2. Wrap a Pulley Wheel Holder Around the Crankshaft Pulley
Grab your pulley wheel holder, a piece of belt that runs through a metal bar, which allows you to wrap it around the crankshaft pulley. Pull it tight and apply pressure by holding it completely still. You may use a 19mm bolt and a half-inch drive. However, if you have a bigger drive, that would be great.
Occasionally, using an impact wrench takes the stubborn crankshaft pulley right off. However, if it has been sitting there for a long time and nothing happens, you might want to try this second method. Here’s what you should follow when using a long breaker bar:
1. Roll a Long Breaker Bar on the Crankshaft Pulley Bolt
The crankshaft pulley spins clockwise when you are facing the engine.

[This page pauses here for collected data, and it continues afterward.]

Surrogate-model predictions for possibly hypothetical materials (not calculations).

Mg₅O₆ (space group No. 139) by ML-r2SCAN -> electron band mass 0.76 mₑ
ThDy₄Se₄S₄ (space group No. 82) by ML-r2SCAN+rVV10 -> modulus of rigidity 36.2 GPa
SmCsGeS₄ (space group No. 19), antisite Sm on the Cs sublattice by ML-HSE06 (remark: further charges may be stable; 4f levels left out) -> (+/0) thermodynamic transition level above the valence band edge 2.38 eV
monolayer MoSe2 on TiS2 by ML-r2SCAN+rVV10 with HSE06 band edges (remark: this method failed a lab check) -> electron Schottky barrier 1.73 eV
a-Ti₀.₇₄La₀.₁₅Si₀.₁₁Ox by ML-r2SCAN (remark: a learned potential made the glass) -> low-frequency dielectric constant 25.1
AgSbTe (space group No. 62), neutral Sb vacancy, Sb-rich by ML-r2SCAN -> formation enthalpy 0.95 eV
BaLaZr2AsO5 (space group P4/nmm), (110) surface by ML-r2SCAN -> ionization potential 3.51 eV
Co₂Zr₂Mg (space group No. 127) by ML-r2SCAN -> plasma frequency 2.37 eV
Ni3Si (space group Pm-3m), (111) surface by ML-r2SCAN -> surface energy per unit area 2.08 J m-2
Al₂Pd₃Hf₃(11-22) surface (space group No. 193) by ML-r2SCAN -> E_vac − E_F 4.06 eV
NiAg₄Si(101) surface (space group No. 124) by ML-r2SCAN -> surface energy per unit area 1.09 J m-2
a-Ga–As–S (6 at.% Ga, 5 at.% As and 89 at.% S) by an ML model of a learned potential -> density 2.22 g cm⁻³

Values estimated by a neural network (not simulated directly).

## B1 H20 Na1 O4 Si8 [#18]
ML-r2SCAN+rVV10 results
electron effective mass: 1.67 mₑ

## Ca4 P4 Sn1 [#148]
ML-DFT-r2SCAN results
electron effective mass: 0.70 mₑ

## Mg3Nb2O8 [Cmce]
ML-DFT-r2SCAN results
electron effective mass: 4.1 mₑ

## Ca2Sn2O5Cl2 [I4/mmm]
ML-r2SCAN+rVV10 results
electron effective mass: 0.40 mₑ

## Ga1 Mo1 O4 [#15]
ML-r2SCAN+U results
electron effective mass: 2.70 mₑ

## Li2 Se3 Sn2 [#2]
ML-DFT-r2SCAN results
electron effective mass: 0.35 mₑ

## LaAuSnTe3 [P21/m]
ML-r2SCAN+rVV10 results
electron effective mass: 0.39 mₑ

## Al1 Au1 Hg1 Mg1 O4 [#10]
ML-r2SCAN+rVV10 results
electron effective mass: 0.52 mₑ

Properties predicted by machine learning for materials that may not exist (not simulated directly).

When GeSiSe glass (atomic ratio Ge:Si:Se = 57:21:22) is calculated with ML-r2SCAN (remark: a learned potential made the glass), the static dielectric constant is 17.9. We ran ML-r2SCAN on Sn–In–Ga–O glass (19.8 at.% Sn, 9 at.% In, 7.2 at.% Ga and 64 at.% O) (remark: a learned potential made the glass) and found that its static dielectric constant is 14.5. We ran ML-r2SCAN on amorphous Zn84In11Sc5 oxide (remark: a learned potential made the glass) and found that its static dielectric constant is 13.1. We ran ML-r2SCAN on Zn–Ge–Ga–O glass (22.4 at.% Zn, 14.9 at.% Ge, 4.1 at.% Ga and 58.5 at.% O) (remark: a learned potential made the glass) and found that its static dielectric constant is 10.9.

While everything is still hooked up, you may take a long breaker bar and roll it around the crankshaft pulley bolt, just between the leaf spring and the frame.
2. Have Somebody Bump the Starter
It is important that you get away from the setup to make sure that it has been assembled correctly. Then have somebody bump the starter, which will spin the engine while the breaker bar is holding on to the bolt, and effortlessly unscrew it for you.
It should be noted that this method can be a little bit dangerous. While it works well sometimes, proper caution should still be observed. To add, make sure that you have disconnected the coil from the distributor so the engine will not start. You would not want the engine to fire up, and it just flings the breaker bar, as well as the socket.
If you have tried using an impact wrench and still nothing, you might want to try this third method. Here’s what you need to do:
1. Use a Power Steering Pulley
Using a power steering pulley, go ahead and pull the 4 12mm bolts. Remove the power steering pulley, and the bolts will come right off. Doing this exposes your crankshaft pulley, and you will notice that there are slots and a dust seal just behind it. Be careful when doing this method, as it can mess up your dust seal.
2. Fit a Drift into a Slot
Once the crankshaft pulley has been exposed, you may now insert a 5/16” extension drift and bump it against the body of the oil pump. Doing this step will stop it from moving when you try to roll the engine backward.
3. Apply Force
Once you have everything set up correctly, you need to support the drift a little bit, as well as the breaker bar. Apply force into it, and it should come right off. However, you might notice that it would not move that easily. The reason is that the drift is still in its place, preventing you from taking the crankshaft pulley completely.
4. Remove the Crankshaft Pulley
Once you get the nut loosened up, just back it and grab your drift out of there and then unscrew your crankshaft pulley bolt.
If you want to see a video on how to do these methods properly, click on the video link found below:
- When you can’t get the crankshaft pulley by hand, you may use a pulley puller. Just put the two bolts into the crankshaft pulley’s threaded holes and then crank down the main bolt, and then it forces the crankshaft pulley right off the crankshaft.
- When you mess up the dust seal, you need to straighten it out before you put it back in. If you don’t, the deformed edge will just hit the outside part of the oil pump body, and it will make a metal-on-metal annoying sound. This might scare you when you fire the truck up for the first time.
- You may also use a rubber hammer to put the crankshaft pulley back in. Once you have set it up, you can just shove it back in.
- When removing the bolt with a wrench, make sure it is set up properly. Otherwise, the engine will just tighten the bolt, which can lead to it snapping off.
Now that you have finished reading this post, we hope that you will be able to do this task by yourself. Always remember that you take proper caution when doing these steps, as you may accidentally mess up some parts of the engine. If you are not confident enough to do this, you may always ask a mechanic or a car care professional to do this for you.